I thought I knew Wedgwood: the elegant jasperware with a matte-colored background (most famously blue), decorated with bas-relief flora and fauna, or the pretty bone china dinnerware.
Turns out I have a lot more to learn after a visit to "The Pottery of Wedgwood" at the Henry B. Plant Museum. The special exhibition is small, with about 70 pieces, mostly from the 19th century, but it has a wide range of styles and techniques, demonstrating that Wedgwood defies categorization.

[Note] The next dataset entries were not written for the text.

| Compound | Symmetry | Case | Theory | Result |
|---|---|---|---|---|
| film of SrN2O6(110) on Sr2Ta2O7(010) | - | - | ML-r2SCAN+rVV10 with HSE06 band edges | valence band offset Ev(SrN2O6) − Ev(Sr2Ta2O7) -1.28 eV |
| BaYMnSe4 | P-1 | - | ML-r2SCAN+rVV10 | mh* 1.39 m_e |
| Mg3P2 | R3c | at 300 K | ML-DFT-r2SCAN | lattice thermal conductivity κ_pure of isotopically pure material 4.1 W/m-K |
| BiNi3O6 | Pnma | - | ML-DFT-HSE06 | estimated band gap 0.17 eV |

Josiah Wedgwood (1730-1795) founded the British company in 1759 after working in other potteries and learning the trade. He was innovative in developing new firing and glazing techniques but, more important, he was a businessman who used such variety in service to profits and broad appeal. That meant you could buy an affordable teapot or an extravagant urn. And both would be well made.
Henry B. Plant, railroad tycoon, was a customer who could afford extravagance. The most spectacular piece in the show is the magnificent Swan Vase standing almost 5 feet tall, with three swans circling its base and another perched on its lid. He bought it for his Tampa Bay Hotel, opened in 1891, to which wealthy winter visitors flocked.
When Wedgwood's company was still young, it got a big boost in 1765 when Queen Charlotte ordered a tea service. In 1773 Catherine the Great of Russia commissioned an entire dinner service (and she had large dinner parties). By the early 20th century, Wedgwood's reputation was such that in 1902 President Theodore Roosevelt purchased another dinner service for the White House. A plate from that set is in the show, bone china rimmed in gold with the Great Seal.
Wedgwood and successors did not produce their pottery on instinct; they followed trends. In the 18th century, Europe was in the swoon of neoclassicism after discoveries in Italy and Greece renewed an interest in antiquities. A Roman vase dated between A.D. 1 and 25, known as the Portland Vase, became an inspiration to many artisans, including Wedgwood, who copied it multiple times in jasperware. Three examples are in the show.
That multiplicity is important in what it means. Yes, many pieces, especially those that are functional, were produced in quantity but there usually was considerable handwork in them, too. Four movies in constant loop offer a look into the pottery's production and provide justification for some of the high prices.
Beginning with Josiah Wedgwood and continuing after his death, the company often employed gifted artists to create scenic paintings. That trend spiked in the mid to late 19th century when neoclassicism yielded to romanticism. Emile-Aubert Lessore decorated dishes and plates with cherubs and lovers; Susannah Margaretta Makeig-Jones painted fairyland scenes on lusterware. Neither look like "traditional" Wedgwood. To me it's a tad garish. That's the point. Wedgwood was artful craft, not art, with an egalitarian and pragmatic mission to please everyone. And I'm still a jasperware fan.